We tend to think of rats as city pests. We picture them running in dark, dank city alleys to reach their nests in broken foundations, or scurrying into burrows under dumpsters behind seedy restaurants. That’s why we often have suburban or semi-rural customers who are amazed when we tell them they have rats living on their property. Folks, rats aren’t just for cities anymore!

How could you possibly have rats in your subdivision? Like any living thing, rats are just looking for food, water, and shelter. And they are opportunists, adapted to living in many kinds of circumstances. If you feed them and provide them with hiding places, they will move right in.

HERE’S HOW YOU CAN HAVE SUBURBAN RATS

  1. You may live in what is basically a suburban neighborhood, but at the end of the block there could be a little strip mall that has a small deli with a big, unseen, overflowing dumpster round back, and rats.
  2. Or maybe there’s a quaint little farmette on the corner, a holdout from pre-subdivision days. It has a few animals, animal feed, animal manure of course, and rats.
  3. Maybe you have a not so desirable neighbor who has a property overflowing with old equipment, construction debris, lots of food garbage and trash that never seems to make it to the dump, and rats.
  4. Down the block, there’s a guy who makes extra money by boarding dogs in his backyard kennel. But he’s not very good at keeping the place clean. No one told him that rats eat dog poop, not to mention dog food, so he has rats.

YOU MIGHT BE PART OF THE PROBLEM

In all the hypothetical situations above, we’ve placed the blame for rats on activities of the neighbors. Those rats might not stay at the neighbors but could wander into your yard. What will they find? Will your activities welcome them?

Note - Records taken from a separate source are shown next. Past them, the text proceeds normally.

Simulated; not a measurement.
{"material": "amorphous SiO₂/largely crystalline HfO₂ with an oxide layer of 75% Yb and 25% Be", "family": "dipole layers between amorphous silica and largely crystalline hafnia", "design": {"dopant": "Be", "codopant": "Yb", "share": 75}, "added_cations_1e14_per_cm2": {"Be": 1.81, "Yb": 5.44}, "method": "Learned potentials made this structure. NEP89 quenched the two films, and PET-MAD relaxed them, and then, with every mass set to 25 u, melted the middle of the stack at 5000 K, held it at 3200 K for 4.5 ps, cooled it to 1400 K in 9 ps and then to 100 K, and relaxed it. r²SCAN in VASP at 420 eV (PAW, Γ point, dipole correction) then relaxed it for up to 12 steps, towards 0.12 eV/Å. Atoms tagged 0 stayed where the potentials put them, and those tagged 2 moved as one body. A threshold shift is the vacuum step of a blank, which is the same stack with a layer of HfO₂, less this stack's. The learned potential is poor for open 4f shells, so it melted Lu in place of Yb, and only the DFT relaxation tells the two apart. There Yb is trivalent, with its 4f electrons held in the core, so their levels are left out of the gap. Our DFT code has no PAW file of Eu, Gd or Yb with 4f in the core, so VASP calculated these cells. The undoped ones are our DFT code's.", "check_against_measurements": "This method missed its check: for six elements, differences between mean shifts were 0.32 V off, where 0.25 was allowed and predicting no change gives 0.44. That supports a large change's direction, and not its size. The other quantities are unchecked. No measured shift was compared for Be. No measured shift was compared for Yb.", "limits": "There is no silicon channel, gate metal or fixed charge, and the layer was put at the interface by hand. The potentials have no explicit long-range electrostatics. PET-MAD's energies favour large dipoles more than r²SCAN's do, so it probably exaggerates differences between layers. The slab's free faces can set its gap. The melt's height is fixed by an assumed volume for each oxide, which the added thickness mostly repeats.", "note": "This is one small glass. Its step scatters from glass to glass by 0.6 to 1.2 V, depending on the layer, so only the mean of many is a prediction. A state's shares are of its weight inside VASP's PAW spheres, and another division would give other shares.", "zero_of_the_shifts": "The blank only adds HfO₂ to HfO₂, which should shift nothing, yet its vacuum step lies 0.26 ± 0.05 V from that of the stack with no layer, for an unknown cause. So the zero of these shifts is unsure by about that much, and those from the blank were mostly more negative than the measured ones.", "threshold_shift_of_all_cells_V": {"mean": -0.31, "standard_error": 0.082, "cells": 125, "mean_from_the_stack_with_no_layer": -0.051}, "r2SCAN": {"vacuum_step_hafnia_less_silica_eV": -1.651, "slab_gap_eV": 4.515, "highest_filled_state_shares": {"O": 0.93, "Si": 0.0, "Hf": 0.04, "Yb": 0.03, "Be": 0.0}, "lowest_empty_state_shares": {"O": 0.14, "Si": 0.0, "Hf": 0.86, "Yb": 0.0, "Be": 0.0}, "threshold_shift_V": 0.033, "largest_force_left_eV_per_angstrom": 0.662, "dopants": {"Be": {"effective_coordination_number": 2.76, "oxygen_bond_angstrom": 1.537, "share_of_its_oxygens_on_Si": 0.8, "share_of_its_oxygens_on_Hf": 0.2}, "Yb": {"effective_coordination_number": 4.68, "oxygen_bond_angstrom": 2.185, "share_of_its_oxygens_on_Si": 0.45, "share_of_its_oxygens_on_Hf": 0.55}}, "Si_O_Si_bridges": 42, "oxygens_on_one_Si": 12, "O_O_bonds": 0}, "structure_from_the_learned_potentials": {"cell_angstrom": [10.5, 10.5, 29.0], "elements": "O O O O Si O Si O O O O O Si O O Si Si Si O Si Si O O O Si O Si O O Si O O O Si O O O O O Si Si O O Si O O O O O Si Si O O O O O O Si Si O Si O O O Si Si O O Si O O Si O O Hf Hf O O O O O O O O O Hf Hf O Hf O Hf Hf Hf Hf O O Hf O Hf O O O O O O O O Hf Hf O Hf Hf Hf O O O Hf O O O O O O Hf O Hf O O O O O O Hf Hf O O O Hf O O O O Hf Hf O Yb O Be O O Be Yb O O Yb O O Yb O O O Yb Yb", "tags": "1011000011011110101110010000111011011111000100010111010000001110010100101121121211222112121112222122121112122222112222212112111112122121111222121111111111111111111", "positions_angstrom": [[4.081, 8.2, 10.588], [8.443, 6.073, 7.942], [7.079, 7.299, 11.709], [8.917, 1.096, 15.355], [9.724, 2.888, 8.424], [2.887, 0.908, 8.128], [4.263, 3.494, 7.096], [10.034, 6.24, 5.932], [0.528, 9.206, 10.34], [1.716, 1.596, 12.916], [4.219, 4.968, 6.429], [9.735, 6.564, 10.366], [3.55, 1.798, 9.321], [5.497, 6.122, 9.967], [0.997, 6.605, 12.282], [7.697, 0.242, 5.953], [2.65, 2.624, 12.054], [8.454, 5.959, 6.309], [7.084, 1.592, 11.426], [2.278, 5.607, 12.163], [6.583, 5.877, 11.151], [3.634, 6.554, 8.291], [2.22, 6.694, 6.126], [0.794, 10.034, 14.201], [1.938, 1.7, 7.042], [7.77, 4.581, 5.719], [6.352, 8.117, 6.213], [4.83, 7.526, 6.069], [7.717, 5.024, 10.289], [6.009, 0.496, 10.76], [9.157, 2.946, 12.302], [3.028, 2.708, 6.34], [8.888, 8.771, 9.026], [8.954, 5.538, 9.389], [8.655, 2.882, 7.236], [9.208, 1.979, 9.737], [5.122, 7.086, 17.753], [6.011, 4.967, 12.317], [2.551, 2.013, 10.542], [8.836, 1.72, 11.303], [7.491, 9.409, 8.596], [9.236, 10.458, 5.51], [0.541, 7.594, 8.027], [2.103, 0.11, 13.389], [6.641, 9.567, 5.481], [3.904, 3.24, 8.688], [10.012, 4.357, 9.058], [6.832, 9.877, 9.991], [6.643, 8.289, 7.796], [4.02, 6.704, 9.861], [9.291, 4.059, 13.564], [5.163, 10.276, 11.979], [7.672, 0.173, 7.587], [9.413, 8.25, 12.381], [0.144, 10.117, 7.795], [0.609, 8.67, 5.626], [5.844, 3.1, 6.925], [0.024, 8.908, 8.875], [0.727, 7.261, 6.427], [7.322, 1.73, 5.401], [9.938, 6.697, 11.969], [1.866, 4.037, 12.128], [2.948, 5.873, 10.712], [1.306, 0.767, 5.87], [0.179, 10.134, 6.164], [4.057, 8.955, 12.007], [0.671, 2.4, 7.842], [9.202, 5.543, 12.838], [3.73, 6.478, 6.693], [7.495, 7.1, 5.667], [4.965, 1.156, 9.768], [7.357, 3.101, 6.308], [7.881, 6.944, 17.877], [4.984, 1.884, 19.95], [7.42, 7.078, 23.171], [0.885, 3.357, 19.488], [3.028, 8.526, 16.367], [8.568, 1.828, 23.599], [7.412, 1.762, 19.009], [8.894, 3.579, 21.786], [2.378, 1.998, 16.553], [5.105, 0.205, 17.832], [3.318, 5.324, 23.596], [0.92, 3.575, 21.593], [0.881, 8.827, 23.551], [3.681, 8.647, 18.338], [9.163, 8.662, 17.858], [8.569, 8.826, 23.599], [6.497, 3.528, 19.345], [6.169, 3.58, 21.586], [3.992, 5.259, 18.02], [6.31, 0.193, 19.413], [1.02, 7.196, 19.553], [7.42, 3.578, 23.172], [3.324, 8.832, 23.595], [6.128, 8.829, 23.54], [4.76, 8.83, 22.065], [10.467, 5.3, 19.934], [10.012, 8.828, 22.076], [3.323, 1.828, 23.595], [0.003, 3.924, 17.703], [3.639, 3.578, 21.778], [0.15, 10.143, 17.692], [2.216, 8.841, 19.798], [2.577, 3.908, 18.475], [3.644, 7.079, 21.786], [7.698, 3.991, 17.607], [4.759, 1.83, 22.065], [7.423, 0.077, 23.172], [0.879, 1.83, 23.553], [10.011, 1.829, 22.078], [2.173, 3.577, 23.176], [1.057, 0.061, 19.477], [2.704, 10.482, 18.142], [8.892, 7.081, 21.78], [6.123, 5.329, 23.543], [2.173, 7.078, 23.176], [6.17, 7.077, 21.584], [0.922, 7.081, 21.592], [7.656, 5.291, 19.804], [3.643, 0.081, 21.779], [2.223, 1.787, 19.675], [3.284, 0.147, 14.505], [2.178, 0.078, 23.177], [4.541, 8.354, 13.435], [6.457, 7.086, 19.353], [5.075, 8.744, 19.892], [10.243, 1.76, 19.937], [5.104, 5.363, 19.818], [0.875, 5.332, 23.544], [5.087, 3.447, 17.83], [8.566, 5.331, 23.595], [4.757, 5.328, 22.067], [3.656, 1.871, 18.233], [6.127, 1.831, 23.539], [7.52, 9.107, 19.029], [3.175, 5.293, 16.169], [9.014, 5.324, 18.297], [10.177, 8.803, 19.904], [8.896, 0.078, 21.786], [0.922, 0.077, 21.596], [6.171, 0.077, 21.586], [9.186, 9.996, 14.383], [10.007, 5.331, 22.071], [4.17, 2.61, 12.548], [1.476, 3.863, 16.125], [9.036, 8.81, 15.894], [7.733, 8.308, 12.564], [6.055, 1.749, 14.752], [2.596, 9.644, 12.183], [9.998, 9.465, 11.413], [5.432, 10.334, 14.255], [10.386, 7.004, 17.901], [2.734, 6.729, 18.672], [6.153, 3.072, 12.991], [9.378, 0.312, 11.903], [3.135, 5.946, 13.446], [7.579, 2.521, 16.024], [7.366, 9.414, 13.606], [0.039, 3.94, 14.562], [7.874, 3.792, 14.348], [3.772, 7.008, 15.029], [1.821, 10.391, 16.215]]}, "structure_after_r2SCAN": {"cell_angstrom": [10.5, 10.5, 29.0], "elements": "O O O O Si O Si O O O O O Si O O Si Si Si O Si Si O O O Si O Si O O Si O O O Si O O O O O Si Si O O Si O O O O O Si Si O O O O O O Si Si O Si O O O Si Si O O Si O O Si O O Hf Hf O O O O O O O O O Hf Hf O Hf O Hf Hf Hf Hf O O Hf O Hf O O O O O O O O Hf Hf O Hf Hf Hf O O O Hf O O O O O O Hf O Hf O O O O O O Hf Hf O O O Hf O O O O Hf Hf O Yb O Be O O Be Yb O O Yb O O Yb O O O Yb Yb", "tags": "1011000011011110101110010000111011011111000100010111010000001110010100101121121211222112121112222122121112122222112222212112111112122121111222121111111111111111111", "positions_angstrom": [[4.266, 8.298, 10.364], [8.443, 6.073, 7.942], [7.059, 7.33, 11.555], [9.036, 0.76, 15.181], [9.724, 2.888, 8.424], [2.887, 0.908, 8.128], [4.263, 3.494, 7.096], [10.034, 6.24, 5.932], [0.565, 9.167, 10.331], [1.928, 1.73, 12.936], [4.219, 4.968, 6.429], [9.668, 6.494, 10.401], [3.578, 1.784, 9.298], [5.217, 5.852, 10.286], [0.85, 6.599, 12.44], [7.697, 0.242, 5.953], [2.666, 2.764, 11.884], [8.454, 5.959, 6.309], [7.145, 1.652, 11.37], [2.113, 5.678, 12.018], [6.507, 5.86, 11.273], [3.634, 6.554, 8.291], [2.22, 6.694, 6.126], [1.018, 9.985, 13.891], [1.938, 1.7, 7.042], [7.77, 4.581, 5.719], [6.352, 8.117, 6.213], [4.83, 7.526, 6.069], [7.595, 4.993, 10.323], [6.065, 0.544, 10.743], [9.292, 2.918, 12.184], [3.028, 2.708, 6.34], [8.89, 8.768, 9.046], [8.879, 5.49, 9.41], [8.655, 2.882, 7.236], [9.223, 1.931, 9.682], [5.749, 6.455, 17.205], [6.067, 5.193, 12.707], [2.528, 1.965, 10.484], [8.877, 1.693, 11.246], [7.491, 9.409, 8.596], [9.236, 10.458, 5.51], [0.541, 7.594, 8.027], [2.288, 0.162, 13.112], [6.641, 9.567, 5.481], [3.904, 3.24, 8.688], [10.012, 4.357, 9.058], [6.884, 9.921, 9.98], [6.643, 8.289, 7.796], [3.947, 6.762, 9.855], [9.332, 3.941, 13.507], [5.297, 10.316, 11.956], [7.672, 0.173, 7.587], [9.367, 8.229, 12.296], [0.144, 10.117, 7.795], [0.609, 8.67, 5.626], [5.844, 3.1, 6.925], [0.024, 8.908, 8.875], [0.727, 7.261, 6.427], [7.322, 1.73, 5.401], [9.823, 6.632, 12.002], [1.767, 4.098, 11.838], [2.594, 6.256, 10.585], [1.306, 0.767, 5.87], [0.179, 10.134, 6.164], [4.228, 9.029, 11.812], [0.671, 2.4, 7.842], [9.09, 5.463, 12.857], [3.73, 6.478, 6.693], [7.495, 7.1, 5.667], [5.011, 1.199, 9.751], [7.357, 3.101, 6.308], [8.49, 6.414, 17.343], [5.524, 1.228, 19.326], [8.02, 6.474, 22.549], [1.484, 2.76, 18.876], [3.949, 8.076, 15.747], [9.168, 1.224, 22.977], [7.94, 1.284, 18.352], [9.494, 2.975, 21.164], [2.713, 1.452, 16.183], [5.928, -0.075, 16.868], [3.917, 4.72, 22.974], [1.52, 2.971, 20.971], [1.481, 8.223, 22.929], [4.26, 7.921, 17.738], [9.73, 8.116, 17.357], [9.169, 8.222, 22.977], [7.112, 3.065, 18.829], [6.768, 2.976, 20.964], [4.618, 4.653, 17.352], [6.856, -0.3, 18.689], [1.597, 6.589, 18.937], [8.02, 2.974, 22.55], [3.923, 8.228, 22.973], [6.727, 8.225, 22.918], [5.359, 8.226, 21.444], [11.063, 4.716, 19.339], [10.611, 8.224, 21.455], [3.922, 1.224, 22.973], [0.626, 3.407, 17.146], [4.239, 2.974, 21.156], [0.791, 9.532, 17.204], [2.798, 8.199, 19.166], [3.224, 3.347, 17.947], [4.244, 6.475, 21.164], [8.216, 3.572, 17.133], [5.359, 1.226, 21.443], [8.023, -0.527, 22.55], [1.478, 1.226, 22.932], [10.611, 1.225, 21.456], [2.773, 2.973, 22.554], [1.74, -0.518, 18.917], [3.478, 9.892, 17.606], [9.492, 6.477, 21.158], [6.722, 4.725, 22.921], [2.773, 6.474, 22.554], [6.77, 6.473, 20.962], [1.522, 6.477, 20.97], [8.289, 4.784, 19.285], [4.242, -0.523, 21.157], [2.826, 1.214, 19.12], [3.532, 0.031, 14.136], [2.777, -0.526, 22.555], [4.721, 8.19, 13.096], [7.079, 6.534, 18.773], [5.655, 8.216, 19.224], [10.858, 1.153, 19.331], [5.708, 4.748, 19.222], [1.475, 4.728, 22.922], [5.729, 2.857, 17.24], [9.165, 4.727, 22.973], [5.356, 4.724, 21.446], [4.191, 1.378, 17.625], [6.727, 1.227, 22.917], [8.073, 8.594, 18.458], [4.01, 4.585, 15.487], [9.636, 4.789, 17.711], [10.769, 8.178, 19.332], [9.495, -0.526, 21.164], [1.521, -0.527, 20.974], [6.77, -0.527, 20.964], [9.383, 9.771, 14.115], [10.607, 4.727, 21.449], [4.194, 2.944, 12.284], [1.968, 3.36, 15.455], [9.508, 8.406, 15.461], [7.702, 8.286, 12.473], [6.023, 1.536, 14.453], [2.768, 9.758, 11.872], [9.978, 9.41, 11.315], [5.594, 9.978, 14.504], [10.978, 6.455, 17.292], [3.273, 6.101, 17.95], [6.17, 3.015, 12.988], [9.388, 0.258, 11.836], [3.118, 5.82, 13.214], [7.57, 1.991, 15.862], [7.436, 9.259, 13.608], [0.184, 3.849, 14.366], [7.955, 3.519, 14.276], [4.664, 6.415, 14.279], [2.381, 9.739, 15.746]]}, "run_times": ["melt and quench of 2 cells with the learned potential PET-MAD, 64 runs (163 atoms): 3,358 to 9,322 s each on 4 vCPUs (AMD EPYC).", "r²SCAN relaxation in VASP, 128 runs (163 atoms): 1,114 to 22,033 s each on 16 vCPUs (AMD EPYC, Intel Xeon).", "HSE06 single point in VASP, 4 runs (163 atoms): 1,211 to 2,397 s each on 16 vCPUs (AMD EPYC, Intel Xeon)."]}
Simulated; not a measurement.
{"formula": "LaIrAl4", "space_group": "Cmcm", "property": "orbital make-up of the electronic states", "method": {"name": "r²SCAN, with Löwdin's projections of the states", "program": "our DFT code", "known_error": "In our tests on 61 crystals, our DFT code and VASP agreed within 0.05 eV on a centre and 1 point on a share nine times in ten, but another choice of orbitals often changes a share by 10 to 60% of itself, and typically moves a centre by 0.1 eV, or by 0.3 for an early metal's d and 0.7 for a metal's p."}, "notes": ["Our DFT code projects the states on free atoms' orbitals, made orthogonal by Löwdin's method, and our own script averages over energy, so counts and shares are approximate.", "A shell's centre is the mean energy of the middle 80% of its filled states, over all its element's atoms, and its marks are the means around their 10% and 90% points. Its count includes its share of the bonds, so a formally empty shell has one too.", "Energies are from the Fermi level, and states are counted down to −12 eV, or −17 for La 5d and Al 3p. A shell may have gaps between its marks, so its centre is a mean and needn't be a level. Weight in a distant band can pull a mark far out, and the centre too.", "Densities of states are of both spins, and are converged to about 5%, except beside narrow peaks and in dips. Those at the Fermi level are averaged over about 0.1 eV, so beside a steep edge they take in its tail.", "The rest of the states lies in shells that aren't named, such as most elements' outer s, or in no orbital, as between the atoms. Most metals' empty p shells aren't projected on, so their neighbours' counts and shares take in part of that weight.", "The d shell of La is wide enough to take in part of the neighbours' states, so its weight in the filled states and at the Fermi level can be too high.", "The f shell of La is empty in the free atom, so its count is mixed in from other states, and its weight in the filled states and at the Fermi level depends much on the projection.", "These states are calculated without spin–orbit coupling, which would split Ir 5d."], "values": {"filled_shells": {"La 5d": {"electrons_per_atom": 2.5, "centre_eV": -2.33, "lower_mark_eV": -5.9, "upper_mark_eV": -0.5}, "La 4f": {"electrons_per_atom": 0.2, "centre_eV": -1.61, "lower_mark_eV": -4.5, "upper_mark_eV": -0.2}, "Ir 5d": {"electrons_per_atom": 8.2, "centre_eV": -3.21, "lower_mark_eV": -5.0, "upper_mark_eV": -1.4}, "Al 3p": {"electrons_per_atom": 2.0, "centre_eV": -3.21, "lower_mark_eV": -7.8, "upper_mark_eV": -0.7}}, "states_at_the_fermi_level_per_eV_per_atom": 0.33, "mean_states_per_eV_per_atom_in_ranges_from_the_fermi_level": {"−1.5 to 0 eV": 0.53, "−0.3 to 0 eV": 0.34, "0 to 0.3 eV": 0.3, "0 to 1.5 eV": 0.33}, "shares_at_the_fermi_level_percent": {"Al 3p": 44, "La 5d": 24, "Ir 5d": 13, "La 4f": 4, "the rest": 14}, "states_at_the_fermi_level_per_eV_per_atom_of_its_element": {"La 5d": 0.47, "La 4f": 0.085, "Ir 5d": 0.26, "Al 3p": 0.22}}, "structure": {"cell": {"a": 4.24, "b": 16.305, "c": 6.772}, "sites": [["La", "4c", 0, 0.3842, 0.25], ["Ir", "4c", 0, 0.7231, 0.25], ["Al", "4a", 0, 0, 0], ["Al", "4c", 0, 0.5754, 0.25], ["Al", "8f", 0, 0.1916, 0.055]], "relaxed_in": "r²SCAN", "starting_structure": "a calculated one from the Alexandria database"}, "ground_state": {"method": "r²SCAN", "program": "our DFT code", "energy_above_hull_meV_per_atom": 69, "magnetic_order": "none"}, "notes_on_the_results": {"notes": ["Within 1.5 eV of the Fermi level the density of states, per eV and atom and averaged over about 0.1 eV, is highest (0.79) at −0.90 eV. Within 1.5 eV of the Fermi level it is lowest (0.25) at +0.75 eV.", "The remaining notes are on the crystal's structure and ground state.", "Another structure of this formula, one built by analogy with a form of LaCoAl₄, in space group Pmma, lies 24 meV per atom below the crystal."]}, "run_times": {"this_property": ["Our DFT code, r²SCAN single point with density of states (12 atoms, 486 k-points, 2,560-point k-mesh for the density of states): 84 s on 16 vCPUs (Intel Xeon)."]}}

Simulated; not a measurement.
{"formula": "MnSc2Se4", "space_group": "Fd-3m", "property": "lattice thermal conductivity", "of": {"temperature_K": 300}, "method": {"name": "the phonons' Boltzmann equation with three-phonon, four-phonon and isotope scattering but none by spins, and wave-like tunnelling between branches, on forces from r²SCAN", "program": "The DFT code, phono3py 4.13 and FourPhonon 1.3, with our own scripts for the force constants", "known_error": "In our test of r²SCAN near 300 K on 44 crystals that are bonded in three dimensions, it lay typically 13% above single crystals' measured values and 50% above polycrystals', and one in ten was off by a factor of 2. None of those was a metal or a magnet, or held hydrogen."}, "notes": ["The crystal is taken as perfectly ordered, and any mixing of its elements on one kind of site, as in a solid solution, would usually lower the conductivity, and greatly if their masses differ widely.", "The conductivity is a mean over directions, for the perfect lattice as it is at 0 K, whether or not that survives to this temperature.", "The force constants were fitted to the forces in 22 randomly displaced supercells, with Born charges found by perturbation theory with PBEsol+U, on the crystal as relaxed in that, with a U of 3.9 eV on Mn.", "The strongest bonds set the cubic forces' share, which says little of a loosely held atom.", "The carriers' medians are weighted by the heat that each mode carries, and that of the free path needn't be the product of the other two. These medians follow whichever modes still carry the heat, so more scattering can raise them.", "Branches are counted from the lowest at each wavevector.", "The phonons' mesh has 729 wavevectors, and a listed mode's share of the heat is that of all its equivalent wavevectors together. The modes nearest Γ also stand for the longer waves that the mesh misses, so their shares, and those of the lowest frequencies, depend on the mesh.", "Tunnelling between branches is in the conductivity, and is left out of the shares of the heat and of the medians.", "The grains' walls are taken to scatter every phonon.", "The heat capacity and the diffusivity too are the vibrations' alone.", "Wavevectors q are in the reciprocal axes of the conventional cell.", "The remaining notes are on the crystal's structure and ground state.", "r²SCAN can choose the wrong magnetic order, or give one to a crystal that really has none."], "caution": "The crystal's structure or ground state is in some doubt; see the notes after the results.", "values": {"conductivity_W_per_m_K": 6.0, "isotopically_pure_conductivity_W_per_m_K": 6.1, "conductivity_in_100_nm_grains_W_per_m_K": 3.1, "frequency_below_which_heat_is_carried_in_100_nm_grains_cm-1": {"50%": 50, "90%": 150}, "percent_of_heat_by_the_lowest_three_branches_in_100_nm_grains": 63, "lattice_thermal_diffusivity_mm2_per_s": 3.7, "isochoric_heat_capacity_MJ_per_m3_K": 1.6, "heat_carriers": {"median_free_path_nm": 110, "median_speed_km_per_s": 2.2, "median_lifetime_ps": 38, "percent_of_heat_capacity_that_carries_half_the_heat": 0.78}, "frequency_below_which_heat_is_carried_cm-1": {"50%": 38, "90%": 105}, "percent_of_heat_by_frequency_cm-1": {"0 to 20": 16, "20 to 40": 36, "40 to 60": 25, "60 to 80": 6, "80 to 100": 5, "100 to 120": 4, "120 to 140": 2, "140 to 160": 2, "over 160": 5}, "percent_of_heat_by_branch": {"1": 24, "2": 33, "3": 22, "4": 0, "5": 2, "6": 3, "7 to 42": 15}, "modes_that_carry_the_most_heat": [{"branch": 3, "at": "q = (1/9, 1/9, 1/9)", "equivalent_wavevectors": 8, "frequency_cm-1": 28, "speed_km_per_s": 4.8, "lifetime_ps": 87, "percent_of_heat": 8.2}, {"branch": 3, "at": "q = (1/3, 1/9, 1/9)", "equivalent_wavevectors": 24, "frequency_cm-1": 50, "speed_km_per_s": 4.2, "lifetime_ps": 26, "percent_of_heat": 4.1}, {"branch": 1, "at": "q = (2/9, 0, 0)", "equivalent_wavevectors": 6, "frequency_cm-1": 17, "speed_km_per_s": 2.5, "lifetime_ps": 220, "percent_of_heat": 4.0}, {"branch": 2, "at": "q = (2/9, 0, 0)", "equivalent_wavevectors": 6, "frequency_cm-1": 17, "speed_km_per_s": 2.5, "lifetime_ps": 220, "percent_of_heat": 4.0}, {"branch": 2, "at": "q = (1/9, 1/9, 1/9)", "equivalent_wavevectors": 8, "frequency_cm-1": 12, "speed_km_per_s": 2.1, "lifetime_ps": 200, "percent_of_heat": 3.6}, {"branch": 1, "at": "q = (1/9, 1/9, 1/9)", "equivalent_wavevectors": 8, "frequency_cm-1": 12, "speed_km_per_s": 2.1, "lifetime_ps": 200, "percent_of_heat": 3.6}, {"branch": 2, "at": "q = (2/9, 2/9, 0)", "equivalent_wavevectors": 12, "frequency_cm-1": 24, "speed_km_per_s": 2.5, "lifetime_ps": 110, "percent_of_heat": 3.4}, {"branch": 3, "at": "q = (2/9, 2/9, 0)", "equivalent_wavevectors": 12, "frequency_cm-1": 43, "speed_km_per_s": 4.3, "lifetime_ps": 38, "percent_of_heat": 3.4}], "heat_capacity_weighted_anharmonic_linewidth_percent_of_frequency": 1.3, "cubic_forces_at_classical_thermal_displacements_percent_of_harmonic": 20, "four_phonon_percent_of_heat_carrying_phonons_scattering": 8, "tunnelling_percent_of_conductivity": 4}, "structure": {"origin_choice": 2, "cell": {"a": 11.119}, "sites": [["Mn", "8a", 0.125, 0.125, 0.125], ["Sc", "16d", 0.5, 0.5, 0.5], ["Se", "32e", 0.2564, 0.2564, 0.2564]], "relaxed_in": "r²SCAN", "starting_structure": "a calculated one from the Materials Project"}, "ground_state": {"method": "r²SCAN", "program": "dft", "energy_above_hull_meV_per_atom": 0, "magnetic_order": "antiferromagnetic"}, "notes_on_the_results": {"notes": ["The forces are those of the antiferromagnetic state that was calculated, at 0 K. Its spins then have less symmetry than the crystal, so the fit averages the force constants over their domains, and misses the harmonic forces by 1.0%. Heat that the spins carry is left out, and so is their scattering of phonons. That scattering would lower the lattice's part, above all where the spins are disordered. In our test at 300 K, MnF₂, MnO and MnTe, and NiO and Fe₂O₃ with a U, came out at 0.7 to 1.4 times their measured conductivities, but Cr₂O₃ at 3.4 times.", "The conductivity would be 9% higher without four-phonon scattering, and unchanged in the relaxation-time approximation.", "Our own correction for the longest sound waves, which phono3py's mesh samples poorly, gives 13% of the conductivity.", "Tunnelling isn't calculated again for the mean values without four-phonon scattering, with one isotope of each element and in grains, but is held at 0.23 W/(m K).", "By the fitted force constants, the lowest optical mode at Γ is 70 cm⁻¹, with 71% of its kinetic energy on Se and 29% on Sc; and the lowest mode of the waves that double the cell, at L, is 42 cm⁻¹, moving the atoms mostly across the wavevector, with 71% of its kinetic energy on Se and 22% on Sc.", "A separate calculation of its harmonic spectrum, by frozen waves, found no imaginary mode at its own wavevectors.", "The remaining notes are on the crystal's structure and ground state.", "Without a U, the gap in r²SCAN of a compound with moments on an open d shell can be several times too narrow."]}, "run_times": {"this_property": ["Drawing of randomly displaced supercells: 1 s on 4 vCPUs (Intel Xeon).", "r²SCAN single point, 26 runs (spin-polarised): from 47 s (84 atoms, 4 k-points) to 3.5 min (140 atoms, 2×2×2 k-mesh) on 16 vCPUs (AMD EPYC), summing to 41 min.", "PBEsol+U single point (28 atoms, 18 k-points, spin-polarised): 29 s on 4 vCPUs (AMD EPYC).", "PBEsol+U single point (28 atoms, 64 k-points, spin-polarised): 20 s on 16 vCPUs (AMD EPYC).", "PBEsol+U relaxation (28 atoms, 36 k-points, spin-polarised, 5 steps): 20 s on 16 vCPUs (AMD EPYC).", "PBEsol+U single point with band energies, 2 runs (28 atoms, 64 k-points, spin-polarised): 38 s (bands at 7 k-points) and 1.8 min (bands at 104 k-points) on 16 vCPUs (AMD EPYC).", "PBEsol+U DFPT permittivity and Born charges with their ground state (28 atoms, 36 k-points, 384-point k-mesh for the field's response in a reduced basis, spin-polarised): 25 min on 32 vCPUs (Intel Xeon).", "phono3py and FourPhonon, phonon Boltzmann transport with three-phonon scattering and randomly sampled four-phonon processes, after a fit of force constants to given forces (14 atoms, 729 three-phonon q-points): 88 s on 16 vCPUs (AMD EPYC).", "Together these used 26 vCPU-hours."]}}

  • If your food garbage is accessible, overflowing the can, you are inviting rats.
  • If you have an abundance of bird feeders dropping seed on the ground, you are inviting rats.
  • If you’re not so regular about cleaning up dog poop from your yard, you are inviting rats.
  • If you leave overripe fruit or vegetables on the ground in your garden, you are inviting rats.

Now if you take any of these activities that provide food for rats and combine them with nesting sites in your yard such as wood piles, sheds sitting on soil, abandoned equipment, stacked stone, or debris piles,  you’ve provided the right conditions for rats to multiply right on your property…and you don’t even live in the city.